My essentials: Anthony Weitz’s cultural picks
148 | Artist, Anthony Weitz

About me
Born in South Africa, studied at JHB art college, then a scholarship at the Pennsylvania Academy of the Fine Arts. Entered the world of advertising art as an art director, but transitioned later to self-employed illustrator. Moved to Switzerland in 1980, then retired to Malta in 2008. I’ve been dabbling ever since.
About
Book
I read William Woodruff’s, A Concise History Of The Modern World, on a regular basis.
It helps one filter out the propaganda that is today’s mainstream media, with a more balanced, fact-based account of things. I read it in bite-sized chunks, because I read during my lunch breaks. I also enjoy Le Carre’s spy novels, including Fleming. I wish they would make a 007 movie of a gritty, unemployed Bond, down on his luck, who drives a beat-up old mini Cooper, and doesn’t get the girl. Another perennial favourite is Karen Blixen’s, Out Of Africa.
Film
I don’t watch many films nowadays, but when I do, it’s usually all old stuff. I’m a sucker for film Noir. Rebecca and The Maltese Falcon are good examples. Old post-war Italian dramas too. Fun fact—at age 13, to earn pocket money, I worked as an usher at the local bug-house on Saturday afternoons. As a result, I watched The Dirty Dozen, 16 times.
Internet and TV
I own a large black shiny TV set, but it’s not connected. I love the idea of Netflix, but waking up the next morning and not being able to remember what I watched last evening is, to me, a waste of time. I’d rather waste my time online. I consume vast amounts of Tiktok, Substack, Reuters, AP, CNBC, Al Jazeera. My internet interests—politics, economy, finance, art, in that order. For comedic relief I watch Fox News for about five minutes.
Music
I’ve never been one to have music on ‘in the background’. I paint in complete silence.

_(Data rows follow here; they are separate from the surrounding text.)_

r2SCAN predicts that Hf3MoC4 [Pm-3m] has a Poisson's ratio (Voigt–Reuss–Hill average) of 0.209, a longitudinal acoustic velocity (polycrystalline average) of 6.716 km s⁻¹, a polycrystalline shear wave velocity of 4.073 km s⁻¹ and a Debye temperature from elastic constants of 587.9 K. PBEsol predicts that Be2Cd3S3Se2 [R3m] has a direction-averaged hole mass m_h (harmonic mean) of 0.333 m₀, a VRH shear modulus G of 19.49 GPa, an E_Hill of 52.93 GPa, a c11 of 79.54 GPa and a c12 of 44.21 GPa. SCAN gives L12 PtNi3 [Pm-3m] (-2% biaxial strain in the (110) plane) a net magnetic moment μ of 0.72 μ_B/atom. In experiments on unstrained PtNi3 (Cu3Au type (L1_2), ordered, Pm-3m), the saturation moment per atom is 0.38 μB (annealed, ordered; extrapolated to 0 K). WC gives LaYPd2 [Fm-3m] (on the lattice of LaYAg2) a N(E) within ~0.2 eV of E_F of 0.752 states/eV per atom and a Fermi velocity averaged over the Fermi surface of 5.324 10⁵ m/s. HSE06 gives Ti4AsSiN2 [P-6m2] a c33 of 379.5 GPa, a c44 of 160.2 GPa, a Poisson's ratio (Voigt–Reuss–Hill average) of 0.272, a longitudinal acoustic velocity (polycrystalline average) of 7.930 km s⁻¹, a polycrystalline shear wave velocity of 4.436 km s⁻¹ and a Debye temperature from elastic constants of 635.4 K. PBEsol predicts that Y2Ti2GeSi [P4mm] has a ρλ perpendicular to the c-axis of 15.28 10⁻¹⁶ Ω m², a ρ_0λ along c of 35.33 10⁻¹⁶ Ω m², a Poisson's ratio (Voigt–Reuss–Hill average) of 0.273, a longitudinal acoustic velocity (polycrystalline average) of 5.624 km s⁻¹, a polycrystalline shear wave velocity of 3.141 km s⁻¹ and a Debye temperature from elastic constants of 382.5 K. MACE-MPA-0 (machine-learned potential) predicts that Sr3ZnO4 [Cmmm] has a softest optical mode frequency at q = 0 (negative if unstable) of -91.67 cm⁻¹. PET-MAD-S 1.6 (machine-learned potential) predicts that ScGa5N6 [P3m1] has a softest optical mode frequency at q = 0 (negative if unstable) of 60.27 cm⁻¹, a κ_l,avg (300 K) of 84.47 W/(m K), a lattice thermal conductivity κ_⊥ (normal to c) at 300 K of 99.47 W/(m K), a κ_L along the c axis at 300 K of 54.48 W/(m K) and a lattice thermal conductivity (κ_xx + κ_yy + κ_zz)/3 at 300 K with one isotope per element of 95.29 W/(m K). OFR2 gives WC-type ZrTe (+1.5% uniaxial strain along [11-20]) an average volume per atom of 23.8 A^3/atom. Experiment gives unstrained ZrTe (P-6m2) a volume of 23.68 Å³/atom (diffraction). HSE06 predicts that CdIn4Sb4S [R3m] has a computed bandgap energy of 0.29 eV. PBEsol gives BaBi2S4 [Cmcm] (on the lattice of SrBi2S4) a computed lowest direct bandgap of 0.839 eV. HSE06 gives Pb4SnSSe4 [R3m] a formation energy per atom of -0.55 eV per atom. optB88-vdW predicts that CsBi2F7 [Cmmm] (+0.75% uniaxial strain along [001]) has an average volume per atom of 20.3 A^3/atom. r2SCAN predicts that CdZnGaAl2 [I4mm] has a crystal density of 5.416 g/cm³, an average nearest-neighbor distance of 2.604 Å, a cell parameter a of 4.012 Å, a lattice parameter c of 11.49 Å and an average nearest-neighbor distance at the 16-coordinate Cd site of 3.297 Å. HSE06 gives In4P3Sb [R3m] a c44 of 26.91 GPa, a Poisson's ratio (Voigt–Reuss–Hill average) of 0.284, a theoretical Vickers hardness (H_v, empirical model) of 4.604 GPa, a longitudinal acoustic velocity (polycrystalline average) of 4.484 km s⁻¹, a polycrystalline shear wave velocity of 2.464 km s⁻¹ and a Debye temperature from elastic constants of 269.8 K. HSE06 gives Cu2SnSiO6 [Pmm2] (+2.25% shear strain between [100] and [010]) (remark: not the ground state) an average nearest-neighbor distance of 1.816 Å, a shortest Si–neighbor distance in the first coordination shell of 1.623 Å and a longest center-to-vertex distance in the Si coordination polyhedron of 1.682 Å. HSE06 predicts that MgCd3As8 [C222] has a computed bandgap energy of 1.22 eV. SCAN+rVV10 gives 1T-TiTe2 [P-3m1] an average volume per atom of 27.2 A^3/atom. When it is measured, the volume is 26.76 Å³/atom (diffraction). PBEsol predicts that Ta3V2W [Cmmm] (on the lattice of Ta3Nb2W) has a softest optical mode frequency at q = 0 (negative if unstable) of 96.35 cm⁻¹. r2SCAN predicts that InAl4Sb5 [I-4m2] has a softest optical mode frequency at q = 0 (negative if unstable) of 43.08 cm⁻¹, a ⟨ε_∞⟩ of 10.92 and a zero-frequency electronic refractive index (directional average) of 3.304. HSE06 gives zinc-blende SiGe [F-43m] an average volume per atom of 21.3 A^3/atom. PBEsol predicts that Cd2SSe [R3m] (-1.5% biaxial strain in the (0001) plane) has a total energy per atom referenced to zero strain of 3.498 meV/atom and an average in-plane normal stress (+ tensile, − compressive) of -1.396 GPa. PBEsol predicts that Hf2RuN3 [Immm] has a formation energy per atom of -1.14 eV per atom. RPA@r²SCAN predicts that Ti3GaB [Pm-3m] has a formation energy per atom of -0.42 eV per atom.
First-principles data

According to r²SCAN+rVV10, a slab model of the orthorhombic Pca21 Hf<sub>0.5</sub>Zr<sub>0.5</sub>O<sub>2</sub> (101) surface (free-standing, 8 cation layers) (polar axis c, Hf and Zr in alternate planes, at -3% biaxial strain, with 1 × (OH⁻ added on the positive face and H⁺ added on the negative face) per 35 Å² cell) (remark: not checked against measurements) has a tension-positive in-plane stress of the strain-matched bulk in the direction of the 4.89 Å cell edge of -13.33 GPa, an in-plane stress perpendicular to the 4.89 Å cell edge in the bulk crystal at the same strain (tensile positive) of -12.98 GPa, a magnitude of the in-plane shear component of the bulk stress tensor at the same strain (x along the 4.89 Å cell vector) of 0.07 GPa, a diagonal component of the surface stress tensor along the 4.89 Å cell edge (tension positive) of 1.90 N/m, a surface stress ⊥ 4.89 Å cell edge (+ tensile, − compressive) of 5.69 N/m and a magnitude of the surface shear stress along the 4.89 Å cell edge of 1.40 N/m.

According to RPBE//rev-vdW-DF2, Al(CH<sub>3</sub>) adsorbed on Mo(321) (1.11 nm² cell) (remark: not checked against measurements) has a mean formation energy per adsorbate at 0.9 per nm², against Al(s), CH<sub>4</sub>(g) and H<sub>2</sub>(g) of -0.65 eV, a mean formation energy per adsorbate at 3.6 per nm², against Al(s), CH<sub>4</sub>(g) and H<sub>2</sub>(g) of -0.65 eV, a mean formation energy per adsorbate at 4.5 per nm², against Al(s), CH<sub>4</sub>(g) and H<sub>2</sub>(g) of -0.61 eV, a mean formation energy per adsorbate at 5.4 per nm², against Al(s), CH<sub>4</sub>(g) and H<sub>2</sub>(g) of -0.58 eV, a mean formation energy per adsorbate at 8.1 per nm², against Al(s), CH<sub>4</sub>(g) and H<sub>2</sub>(g) of -0.41 eV and a mean formation energy per adsorbate at 9.0 per nm², against Al(s), CH<sub>4</sub>(g) and H<sub>2</sub>(g) of -0.26 eV.

According to rev-vdW-DF2//r²SCAN+rVV10, Mo(CO)6 adsorbed on a full inhibitor layer of hexafluoroacetylacetone (enol) (bound by Hhfac → C5HO2F6* + ½ H2; 2.0 per nm²) on clean (110) surface of tungsten (1.48 nm² cell) (remark: not checked against measurements) has a molecular adsorption energy, E(surface + molecule) − E(surface) − E(molecule) of -0.50 eV.

According to HSE06, a B-site vacancy paired with a N-site vacancy in cubic boron nitride (charge +2, spin 1, about C3v symmetry, nucleus: N with 3 B at 1.52 to 1.53 Å, with the most spin, mean of 3 alike) has a spin-up minus spin-down p occupation in the atom's PAW sphere of 0.391 electrons.

According to LAK on r²SCAN geometries, an O atom (bonded to 3 In and 1 Ga; to 2 In and 1 Ga without the defect; 2.65 Å from the defect) at interstitial H (charge -1; as H on metal; nearest metals Ga at 1.6 Å, In at 2.7 Å, Ga at 2.7 Å, Ga at 2.9 Å and Zn at 2.9 Å) in reduced-density amorphous InGaZnO<sub>4</sub> (ρ = 5.24 g cm⁻³) (remark: such values missed their lab check; a learned potential made the glass; usually not the lowest form at this charge) has a C_Q (e²qQ/h) of ¹⁷O of 2.57 MHz.

At the r2SCAN level, Ru(0001) under a methylated silica monolayer that faces it with 4 hydroxyl groups per Si8O12 cell (a model of a low-k dielectric) (remark: not checked against measurements; an idealized interface) shows a work of adhesion of the interface of 0.143 J/m^2.

At the HSE06 + Boltzmann transport with a constant mean free path level, Lu<sub>5</sub>Pt<sub>3</sub> (P6<sub>3</sub>/mcm) (r2SCAN structure) (remark: the same calculation in r2SCAN missed its lab check) shows a n<sub>H</sub>(295 K) from the magnitude of the mean Hall coefficient of 11.4 ×10²² cm⁻³ and a carrier Hall mobility normalised to a mean free path of 1 nm at 295 K of 0.308 cm²/(V s).

According to PBEsol (partly with r²SCAN force constants) + T-matrix and Boltzmann transport, N at an interstitial site in zincblende boron arsenide (charge -1, no free-carrier scattering, 1e20 defects/cm³) (remark: the same calculation in r2SCAN missed its lab check on dopants that give free carriers; from a small supercell, whose images affect the defect strongly; rough, as an atom is too loosely held to be harmonic; rough, as it relaxed to another structure than r2SCAN's; that move may be an artifact of one k-point; rough, as its distortion may be an artifact of one k-point) has a LTC at 300 K with the defect modelled as massless and altering only the interatomic force constants of 204 W/(m·K).

According to r²SCAN+rVV10, the band of the O-H stretch of hydrogen-bonded OH bonded to two Al (2 modes per cell) at the reacting site before the step O-H* + HfI4 → O-HfI3* + HI on hydroxylated α-Al2O3(0001), with 15.3 bridging OH per nm² (1.4 nm² cell) (remark: such values missed their lab check in r2SCAN+rVV10) has a harmonic wave number of the lowest-energy mode in the band of 3581 cm-1 and a position of the band's highest-lying mode in the harmonic approximation of 3586 cm-1.

According to HSE06, an O vacancy near the interface of amorphous Al<sub>2</sub>O<sub>3</sub> on the (001) surface of bixbyite In<sub>2</sub>O<sub>3</sub> (1.1 Å into the amorphous Al2O3 from interface 2, total charge +1, reaction: H in the O vacancy → the vacancy + H on a nearby anion) (remark: one path at one site in one model; an end point may not be fully relaxed; more than one step, with one saddle converged; the products have a lower arrangement; not checked against measurements) has an E<sub>TS</sub> − E<sub>FS</sub> of 0.89 eV.

According to PBE0-D3(BJ)//ωB97X-D3(BJ), the gas-phase ion-pair formation e⁻ + HfCp2(NH2) → HfCp2⁺ + NH2⁻ + e⁻ (remark: not checked against measurements) has a thermodynamic threshold (T = 0 K) of 9.20 eV.

According to ωB97X-D3(BJ), gaseous Se(iPr)2 (name: diisopropylselenium) has a ZPE correction of 5.166 eV.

I like to hear myself think while I’m in the studio. But as tastes go, I’m eclectic—old Beatles stuff, Dire Straits, Moby, Gustixa and Rihanne, Massive Attack, The Stranglers.
Place
I’d like to visit Gaza. It would be like visiting Treblinka back when it was still in operation. I think it would be life-changing, to revisit a world of apartheid, but more extreme. It would certainly change what I do as a painter. Imagine witnessing destruction on a scale rarely seen in the 21st century. It would be the opportunity of a lifetime as an artist to document the crime of the century—that is if I lived to tell the tale.